Reduced emissions   9% of all US greenhouse gas emissions result from truck transport (22% of the 40% produced by the transportation sector). [12]
• Improved fuel efficiency [3]—Better trucks could almost double fuel efficiency from the 7 mpg best current ratings to 12 mpg as with the new Mercedes Actros. This could reduce US greenhouse gas emissions by perhaps 4% total in less than a decade.
• A flywheel system could store energy from braking to help in acceleration [9] and further reduce truck fuel consumption in stop and go driving.
• Improved loading schemes [11] More than 25% of the trucks on the road at any given time are driving empty. If this could be halved to 12.5% with the use of more clever dispatching, freight terminal schemes, and load-sharing, this would further reduce US greenhouse gas emissions by 1%.
• Upgrade of US Highways [2] to improve efficiency. For example, reference 2 is a list of 250 highway bottlenecks. Is your city included?

Better technology and improved driving experience   A growing problem facing the US trucking industry is a shortage of drivers. A better, less wearing, driving experience would increase driver retention and make the industry more attractive to job seekers.
• Quiet [5] Today’s trucks are noisy both inside and outside. Better exhaust systems (and better compressive braking), better cabin design, better design of refrigeration compressors, etc could together produce quieter trucks.
• All-wheel steering [7] for more nimble truck handling.

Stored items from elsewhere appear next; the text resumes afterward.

Relaxed structures: MnCo2Ni

In MnCo2Ni, a fraction x of the Co atoms was replaced by Cu. Every composition used one cell of 8 atoms with 4 of these sites, and the atoms and the lattice relaxed.

MnCo2Ni (P4/mmm), spin-polarized, relaxed in BEEF-vdW (VASP) (doubtful):
{"group": "P4/mmm", "cell": {"a": 3.52, "c": 3.725}, "sites": [["Co", "2e", 0, 0.5, 0.5], ["Mn", "1a", 0, 0, 0], ["Ni", "1c", 0.5, 0.5, 0]]}

Mn2Co3CuNi2 (Fmmm), spin-polarized, relaxed in BEEF-vdW (VASP) (doubtful):
{"group": "Fmmm", "cell": {"a": 6.968, "b": 7.259, "c": 7.415}, "sites": [["Co", "4a", 0, 0, 0], ["Co", "8e", 0.25, 0.25, 0], ["Cu", "4b", 0, 0, 0.5], ["Mn", "8c", 0, 0.25, 0.25], ["Ni", "8d", 0.25, 0, 0.25]]}

MnCoCuNi (Pmmm), spin-polarized, relaxed in PBEsol (VASP):
{"group": "Pmmm", "cell": {"a": 3.386, "b": 3.544, "c": 3.643}, "sites": [["Co", "1f", 0.5, 0.5, 0], ["Cu", "1g", 0, 0.5, 0.5], ["Mn", "1a", 0, 0, 0], ["Ni", "1d", 0.5, 0, 0.5]]}

MnCoCuNi (Pmmm), spin-polarized, relaxed in BEEF-vdW (VASP) (doubtful):
{"group": "Pmmm", "cell": {"a": 3.567, "b": 3.615, "c": 3.702}, "sites": [["Co", "1f", 0.5, 0.5, 0], ["Cu", "1d", 0.5, 0, 0.5], ["Mn", "1a", 0, 0, 0], ["Ni", "1g", 0, 0.5, 0.5]]}

MnCoCuNi (Pmmm), spin-polarized, relaxed in r2SCAN (VASP) (doubtful):
{"group": "Pmmm", "cell": {"a": 3.445, "b": 3.662, "c": 3.714}, "sites": [["Co", "1d", 0.5, 0, 0.5], ["Cu", "1f", 0.5, 0.5, 0], ["Mn", "1a", 0, 0, 0], ["Ni", "1g", 0, 0.5, 0.5]]}

MnCoCuNi (Pmmm), spin-polarized, relaxed in TM (VASP):
{"group": "Pmmm", "cell": {"a": 3.482, "b": 3.534, "c": 3.654}, "sites": [["Co", "1f", 0.5, 0.5, 0], ["Cu", "1d", 0.5, 0, 0.5], ["Mn", "1a", 0, 0, 0], ["Ni", "1g", 0, 0.5, 0.5]]}

Mn2CoCu3Ni2 (Fmmm), spin-polarized, relaxed in BEEF-vdW (VASP):
{"group": "Fmmm", "cell": {"a": 7.19, "b": 7.332, "c": 7.362}, "sites": [["Co", "4b", 0, 0, 0.5], ["Cu", "4a", 0, 0, 0], ["Cu", "8d", 0.25, 0, 0.25], ["Mn", "8e", 0.25, 0.25, 0], ["Ni", "8c", 0, 0.25, 0.25]]}

MnCu2Ni (P4/mmm), spin-polarized, relaxed in PBEsol (VASP):
{"group": "P4/mmm", "cell": {"a": 3.565, "c": 3.645}, "sites": [["Cu", "2e", 0, 0.5, 0.5], ["Mn", "1a", 0, 0, 0], ["Ni", "1c", 0.5, 0.5, 0]]}

MnCu2Ni (P4/mmm), spin-polarized, relaxed in BEEF-vdW (VASP):
{"group": "P4/mmm", "cell": {"a": 3.65, "c": 3.748}, "sites": [["Cu", "2e", 0, 0.5, 0.5], ["Mn", "1a", 0, 0, 0], ["Ni", "1c", 0.5, 0.5, 0]]}

MnCu2Ni (P4/mmm), spin-polarized, relaxed in r2SCAN (VASP):
{"group": "P4/mmm", "cell": {"a": 3.585, "c": 3.711}, "sites": [["Cu", "2e", 0, 0.5, 0.5], ["Mn", "1a", 0, 0, 0], ["Ni", "1c", 0.5, 0.5, 0]]}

• Automatic transmissions can dramatically reduce the driver workload and improve productivity. [15]
• Drive-by-wire (also called “x-by-wire”) [8] This would permit any qualified person to drive a truck because little physical strength would be required. Truck brakes and steering could be set to require very little input.
• Computer-aided driving—pedestrian avoidance, collision avoidance, improved computer-aided braking, foul-weather handling, etc could improve the driving experience and improve safety. [17]
• Rear-view video cameras would eliminate blind spots behind trucks. [14]
• Improved cell-phones and other communications channels carefully engineered to reduce driver distraction. [16]
• Better human-truck interface—a “glass cockpit” [13] A great deal of the instruments on a truck fail to convey their full import to the driver. Today’s driver must interpret the gauge readings and constantly check for any that are amiss. If all the sensor inputs were integrated by a computer and displayed on flat screens in a more meaningful and intuitive way, this would reduce distraction, confusion, and mistakes in the cab. Further, it could improve reliability by giving advance warning of pending problems so they could be addressed in a shop instead of on the road. The computer could also give verbal warnings as appropriate.

Improved truck security
• Tracking—As part of licensing requirements trucks could be required to be continually logged into cell phone or satellite tracking system. [12]
• Automated driver logs [6] linked with GPS data could automatically submit records to regulators—eliminating time spent on updating logs and ensuring that there is no fudging of the records.
• RFID driver’s licenses [10] Trucks could be engineered to only start if sensors detect a valid RFID driver’s license in the cab.